When creating a web application that some how displays the display of a unique identifier for a recurring entity (videos on YouTube, or book section on a site like mine), would it be better to use a uniform length identifier like a hash or the unique key of the item in the database (1, 2, 3, etc).
Besides revealing a little, what I think is immaterial, information about the internals of your app, why would using a hash be better than just using the unique id?
In short: Which is better to use as a publicly displayed unique identifier - a hash value, or a unique key from the database?
Edit: I'm opening up this question again because Dmitriy brought up the good point of not tying down the naming to db specific property. Will this sort of tie down prevent me from optimizing/normalizing the database in the future?
The platform uses php/python with ISAM /w MySQL.
Unless you're trying to hide the state of your internal object ID counter, hashes are needlessly slow (to generate and to compare), needlessly long, needlessly ugly, and needlessly capable of colliding. GUIDs are also long and ugly, making them just as unsuitable for human consumption as hashes are.
For inventory-like things, just use a sequential (or sharded) counter instead. If you migrate to a different database, you will just have to initialize the new counter to a value at least as large as your largest existing record ID. Pretty much every database server gives you a way to do this.
If you are trying to hide the state of your counter, perhaps because you're counting users and don't want competitors to know how many you have, I suggest avoiding the display of your internal IDs. If you insist on displaying them and don't want the drawbacks of a hash, you might consider using a maximal-period linear feedback shift register to generate IDs.
I typically use hashes if I don't want the user to be able to guess the next ID in the series. But for your book sections, I'd stick with numerical id's.
Using hashes is preferable in case you need to rebuild your database for some reason, for example, and the ordering changes. The ordinal numbers will move around -- but the hashes will stay the same.
Not relying on the order you put things into a box, but on properties of the things, just seems.. safer.
But watch out for collisions, obviously.
With hashes you
Are free to merge the database with a similar one (or a backup), if necessary
Are not doing something that could help some guessing attacks even a bit
Are not disclosing more private information about the user than necessary, e.g. if somebody sees a user number 2 in your current database log in, they're getting information that he is an oldie.

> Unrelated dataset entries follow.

When hexagonal Gd2O3 (No. 164) (+1.8% shear strain between [11-20] and [1-100]) is calculated with PBEsol+SOC, the magnetization M is 2.78 Bohr magnetons per atom.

Computed values

| crystal | symmetry | system | method | remark | result |
|---|---|---|---|---|---|
| Ca2Pt2Bi | C2/c | - | r²SCAN | metallic, and in good metals electrons carry most of the heat | bulk over shear modulus 2.75; longitudinal sound speed 3.37 km/s; transverse sound speed 1.67 km/s; mean sound speed 1.87 km/s; Debye temperature 196 K; minimum lattice thermal conductivity 0.46 W/(m K) |
| Zn13Na | Fm-3c, cubic | - | r²SCAN | - | electrons per atom (filled shells, Zn 3d) 10; band centre from the Fermi level (filled shells, Zn 3d) -7.77 eV |
| CrAgO3F | C2/m, monoclinic | - | r²SCAN | - | electron mass within layers 7.8 m_e; electron density of states mass 5.3 m_e; effective density of conduction states at 300 K 3.1e+20 per cm³; distance to the next conduction band 0.01 eV; hole mass 3.8 m_e; hole mass within layers 2.7 m_e |
| Zn9CuMn2 | P-1, triclinic | - | r²SCAN | - | nearest neighbours (Zn–Zn) 2.63 Å; nearest neighbours (Cu–Zn) 2.64 Å; nearest neighbours (Mn–Mn) 2.64 Å |
| PdRh2Sc4 | R-3m, rhombohedral | - | r²SCAN | - | states at the Fermi level per eV per atom of its element (Sc 3d) 0.53; states at the Fermi level per eV per atom of its element (Rh 4d) 0.12; states at the Fermi level per eV per atom of its element (Pd 4d) 0.056 |
| BaTe3 | P-42_1m, tetragonal | - | r2SCAN+rVV10 | - | hole mass (in the ab plane) 1.2 m_e; hole mass (along c) 1.6 m_e |
| In2AuMg5 | Pbam, orthorhombic | - | r²SCAN | - | interband ε2 (0.5 eV) 157; interband ε2 (0.75 eV) 86; interband ε2 (1 eV) 57; interband ε2 (1.25 eV) 46; interband ε2 (1.5 eV) 36; interband ε2 (2 eV) 20 |
| Rh3PtAg3O8 | C2/m, monoclinic | - | r²SCAN | - | elastic constant (C44) 8.6 GPa; elastic constant (C55) 7.2 GPa; elastic constant (C66) 67.5 GPa; elastic constant (C15) -3.0 GPa; elastic constant (C25) 1.2 GPa; elastic constant (C35) -1.1 GPa |
| Sn3AgCu4La2 | P-4m2, tetragonal | recoil-free γ-ray resonance absorption by tin-119 | r²SCAN | - | mean isomer shift against CaSnO3 or SnO2 1.72 mm/s |
| C10H12MnN2O8S2 | P2_1/c, monoclinic | - | r2SCAN+rVV10 | - | quadrupole coupling size (Mn) 21.5 MHz; highest NQR line (Mn) 5.99 MHz; field gradient Vzz (S) 1.24 ×10²¹ V/m²; field gradient's asymmetry (S) 0.45; quadrupole coupling size (S) 2.08 MHz; highest NQR line (S) 1.07 MHz |
| CdCaNa2F6 | P2_1/c, monoclinic | - | r²SCAN | - | mean electron mass 0.60 electron masses |
| WCoPb2O6 | C2/m, monoclinic | - | r2SCAN+U | - | field gradient Vzz (W) -6.46 ×10²¹ V/m²; field gradient's asymmetry (W) 0.54 |
| Cu3Sc3Ge2Si | P-62m, hexagonal | - | r²SCAN | - | interband ε2 (3 eV) 16; interband ε2 (5 eV) 11 |
| InZrHfC | R3m, rhombohedral | - | r²SCAN | - | unscreened plasma energy of free electrons 3.83 eV; least unscreened plasma energy over polarisations 1.44 eV; lowest plasmon 15.22 eV; sunlight absorbed by an opaque piece 49 %; daylight through a 10 nm film 29 %; width of hyperbolic range 0.08 eV |
| Au3K2 | Immm, orthorhombic | - | r²SCAN | - | plasma frequency 4.20 eV; rms Fermi velocity 9.53 ×10⁵ m/s; resistivity times mean free path 27.6 ×10⁻¹⁶ Ω m²; lowest plasma frequency 2.44 eV; highest plasma frequency 5.00 eV; resistivity times mean free path along best axis 21.2 ×10⁻¹⁶ Ω m² |
| C18H17NO | P-1 | - | r2SCAN+rVV10 | - | quadrupole coupling size (N) 4.38 MHz; highest NQR line (N) 3.42 MHz |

(Provided that you use a long hash or a GUID,) greatly helping youself in case you're bought by YouTube and they decide to integrate your databases.
Helping yourself in case there appears a search engine that indexes by GUID.
Please let us know if the last 6 months brought you some clarity on this question...
Hashes aren't guaranteed to be unique, nor, I believe, consistent.
will your users have to remember/use the value? or are you looking at it from a security POV?
From a security perspective, it shouldn't matter - since you shouldn't just be relying on people not guessing a different but valid ID of something they shouldn't see in order to keep them out.
Yeah, I don't think you're looking for a hash - you're more likely looking for a Guid.If you're on the .Net platform, try System.Guid.
However, the most important reason not to use a Guid is for performance. Doing database joins and lookups on (long) strings is very suboptimal. Numbers are fast. So, unless you really need it, don't do it.
Hashes have the advantage that you can check if they are valid or not BEFORE performing any check to your database whether they exist or not. This can help you to fend off attacks with random hashes as you don't need to burden your database with fake lookups.
Therefor, if your hash has some kind of well-defined format with for example a checksum at the end, you can check if it's correct without needing to go to the database.